Please see the figure attached. The iterated integral in the opposite order is $\mathop \smallint \limits_1^{\rm{e}} \mathop \smallint \limits_0^{\ln y} f\left( {x,y} \right){\rm{d}}x{\rm{d}}y$ We have $\mathop \smallint \limits_0^1 \mathop \smallint \limits_{{{\rm{e}}^x}}^{\rm{e}} f\left( {x,y} \right){\rm{d}}y{\rm{d}}x$. From the limits of the integrals we obtain the domain description: ${\cal D} = \left\{ {\left( {x,y} \right)|0 \le x \le 1,{{\rm{e}}^x} \le y \le {\rm{e}}} \right\}$ Notice that this is a vertically simple region. Using this description we sketch the the domain of integration.
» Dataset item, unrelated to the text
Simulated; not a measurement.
{"formula": "TmN", "space_group": "Fm-3m", "property": "lattice thermal conductivity", "of": {"temperature_K": 600}, "method": {"name": "the phonons' Boltzmann equation with three-phonon, four-phonon and isotope scattering, and wave-like tunnelling between branches, on forces from r²SCAN", "program": "Our DFT code, phono3py 4.13 and FourPhonon 1.3, with our own scripts for the force constants", "known_error": "In our test of r²SCAN near 300 K on 44 crystals that are bonded in three dimensions, it lay typically 13% above single crystals' measured values and 50% above polycrystals', and one in ten was off by a factor of 2."}, "notes": ["In our runs in r²SCAN the transverse optical mode of such rare-earth nitrides was soft, and imaginary in LaN, NdN and SmN, whose measured structures are cubic. Other calculations also find cubic LaN unstable at 0 K, but stable at 500 K (Chen et al., arXiv:2104.12879). So the real mode may be much stiffer at room temperature, and any value that rests on it is doubtful.", "The conductivity is a mean over directions, for the perfect lattice as it is at 0 K, whether or not that survives to this temperature.", "The force constants were fitted to the forces in 72 randomly displaced supercells, with Born charges found by perturbation theory in our DFT code with r²SCAN.", "The strongest bonds set the cubic forces' share, which says little of a loosely held atom.", "The carriers' medians are weighted by the heat that each mode carries, and that of the free path needn't be the product of the other two. These medians follow whichever modes still carry the heat, so more scattering can raise them.", "Branches are counted from the lowest at each wavevector.", "The phonons' mesh has 9,261 wavevectors, and a listed mode's share of the heat is that of all its equivalent wavevectors together. The modes nearest Γ also stand for the longer waves that the mesh misses, so their shares, and those of the lowest frequencies, depend on the mesh. The four-phonon rates are sampled at random, so the lifetime and share of a mode that is scattered mostly that way can be far off.", "Tunnelling between branches is in the conductivity, and is left out of the shares of the heat and of the medians.", "The grains' walls are taken to scatter every phonon.", "The 4f levels of Tm, which scatter phonons and hold heat in a real crystal, are left out.", "Wavevectors q are in the reciprocal axes of the conventional cell.", "Our tests of these vibrations against measurement had no crystal with a partly filled 4f shell in the core.", "The remaining notes are on the crystal's structure and ground state.", "Tm is calculated as trivalent, with its 4f electrons held in the core, so their moment and levels are left out. Its PAW file is pslibrary's, regenerated with an added f projector that was set by agreement with VASP.", "Tm's empty 4f level may really lie below the conduction band, and narrow the gap."], "structure": {"cell": {"a": 4.783}, "sites": [["Tm", "4a", 0, 0, 0], ["N", "4b", 0.5, 0.5, 0.5]], "relaxed_in": "r²SCAN", "starting_structure": "a measured one from the Crystallography Open Database"}, "values": {"conductivity_W_per_m_K": 12, "isotopically_pure_conductivity_W_per_m_K": 12, "conductivity_in_100_nm_grains_W_per_m_K": 8.7, "frequency_below_which_heat_is_carried_in_100_nm_grains_cm-1": {"50%": 128, "90%": 370}, "percent_of_heat_by_the_lowest_three_branches_in_100_nm_grains": 83, "lattice_thermal_diffusivity_mm2_per_s": 4.0, "isochoric_heat_capacity_MJ_per_m3_K": 2.88, "heat_carriers": {"median_free_path_nm": 15, "median_speed_km_per_s": 3.0, "median_lifetime_ps": 5.8, "percent_of_heat_capacity_that_carries_half_the_heat": 4.4}, "frequency_below_which_heat_is_carried_cm-1": {"50%": 116, "90%": 351}, "percent_of_heat_by_frequency_cm-1": {"0 to 50": 18, "50 to 100": 22, "100 to 150": 35, "150 to 200": 11, "200 to 250": 1, "250 to 300": 0, "300 to 350": 2, "350 to 400": 6, "over 400": 4}, "percent_of_heat_by_branch": {"1": 15, "2": 36, "3": 37, "4": 5, "5": 6, "6": 2}, "modes_that_carry_the_most_heat": [{"branch": 3, "at": "q = (1/21, 1/21, 1/21)", "equivalent_wavevectors": 8, "frequency_cm-1": 34, "speed_km_per_s": 5.9, "lifetime_ps": 99, "percent_of_heat": 7.1}, {"branch": 1, "at": "q = (2/21, 0, 0)", "equivalent_wavevectors": 6, "frequency_cm-1": 24, "speed_km_per_s": 3.4, "lifetime_ps": 120, "percent_of_heat": 2.1}, {"branch": 2, "at": "q = (2/21, 0, 0)", "equivalent_wavevectors": 6, "frequency_cm-1": 24, "speed_km_per_s": 3.4, "lifetime_ps": 120, "percent_of_heat": 2.1}, {"branch": 2, "at": "q = (2/21, 2/21, 0)", "equivalent_wavevectors": 12, "frequency_cm-1": 33, "speed_km_per_s": 3.3, "lifetime_ps": 74, "percent_of_heat": 2.0}, {"branch": 3, "at": "q = (1/7, 1/21, 1/21)", "equivalent_wavevectors": 24, "frequency_cm-1": 64, "speed_km_per_s": 5.5, "lifetime_ps": 10, "percent_of_heat": 1.4}, {"branch": 3, "at": "q = (5/21, 1/7, 1/21)", "equivalent_wavevectors": 48, "frequency_cm-1": 108, "speed_km_per_s": 4.8, "lifetime_ps": 6.5, "percent_of_heat": 1.2}, {"branch": 3, "at": "q = (2/21, 2/21, 0)", "equivalent_wavevectors": 12, "frequency_cm-1": 55, "speed_km_per_s": 5.7, "lifetime_ps": 15, "percent_of_heat": 1.2}, {"branch": 3, "at": "q = (1/7, 1/7, 1/21)", "equivalent_wavevectors": 24, "frequency_cm-1": 83, "speed_km_per_s": 5.4, "lifetime_ps": 9.8, "percent_of_heat": 1.2}], "heat_capacity_weighted_anharmonic_linewidth_percent_of_frequency": 3.4, "cubic_forces_at_classical_thermal_displacements_percent_of_harmonic": 16, "four_phonon_percent_of_heat_carrying_phonons_scattering": 21, "tunnelling_percent_of_conductivity": 2}, "ground_state": {"method": "r²SCAN", "program": "our DFT code", "energy_above_hull_meV_per_atom": 0, "magnetic_order_without_4f_moments": "none"}, "notes_on_the_results": {"notes": ["The conductivity would be 33% higher without four-phonon scattering, and 5% lower in the relaxation-time approximation.", "Our own correction for the longest sound waves, which phono3py's mesh samples poorly, gives 6% of the conductivity.", "By the fitted force constants, the lowest optical mode at Γ is 208 cm⁻¹, with 92% of its kinetic energy on N; and the lowest mode of the waves that double the cell, at L, is 104 cm⁻¹, moving the atoms mostly across the wavevector, with 100% of its kinetic energy on Tm. A mode can be low because its atoms are heavy, so these shares needn't show which atom is held most loosely.", "A separate calculation of its harmonic spectrum, by frozen waves, found no imaginary mode at its own wavevectors.", "The remaining notes are on the crystal's structure and ground state.", "At its size, the gap in r²SCAN is typically 20 to 40% too narrow, by our tests, and can be under half the real one."]}, "run_times": {"this_property": ["Drawing of randomly displaced supercells: 1 s on 4 vCPUs (Intel Xeon).", "Our DFT code, r²SCAN single point, 72 runs: from 11 s (18 atoms, 20 k-points) to 27 s (32 atoms, 18 k-points) on 4 vCPUs (AMD EPYC), summing to 21 min.", "Our DFT code, r²SCAN single point, 4 runs (30 atoms): from 12 s (32 k-points) to 15 s (36 k-points) on 16 vCPUs, summing to 57 s.", "Our DFT code, r²SCAN DFPT permittivity and Born charges with their ground state (2 atoms, 9×9×9 k-mesh, 12×12×12 k-mesh for the field's response in a reduced basis, 16×16×16 k-mesh for the sum of the electric susceptibility): 24 s on 4 vCPUs (AMD EPYC).", "phono3py and FourPhonon, phonon Boltzmann transport with three-phonon scattering and randomly sampled four-phonon processes, after a fit of force constants to given forces (2 atoms, 9,261 three-phonon q-points): 1.8 min on 16 vCPUs (AMD EPYC).", "Together these used 2.2 vCPU-hours."]}}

Please see the figure attached. We change the order of integration such that the domain becomes a horizontally simple region. In this case, the lower and upper boundaries are $y=1$ and $y = {\rm{e}}$, respectively. Whereas, the left boundary is $x=0$. To find the right boundary, we use $y = {{\rm{e}}^x}$ and get $x = \ln y$. Thus, the new domain description: ${\cal D} = \left\{ {\left( {x,y} \right)|1 \le y \le {\rm{e}},0 \le x \le \ln y} \right\}$ So, the iterated integral in the opposite order is $\mathop \smallint \limits_1^{\rm{e}} \mathop \smallint \limits_0^{\ln y} f\left( {x,y} \right){\rm{d}}x{\rm{d}}y$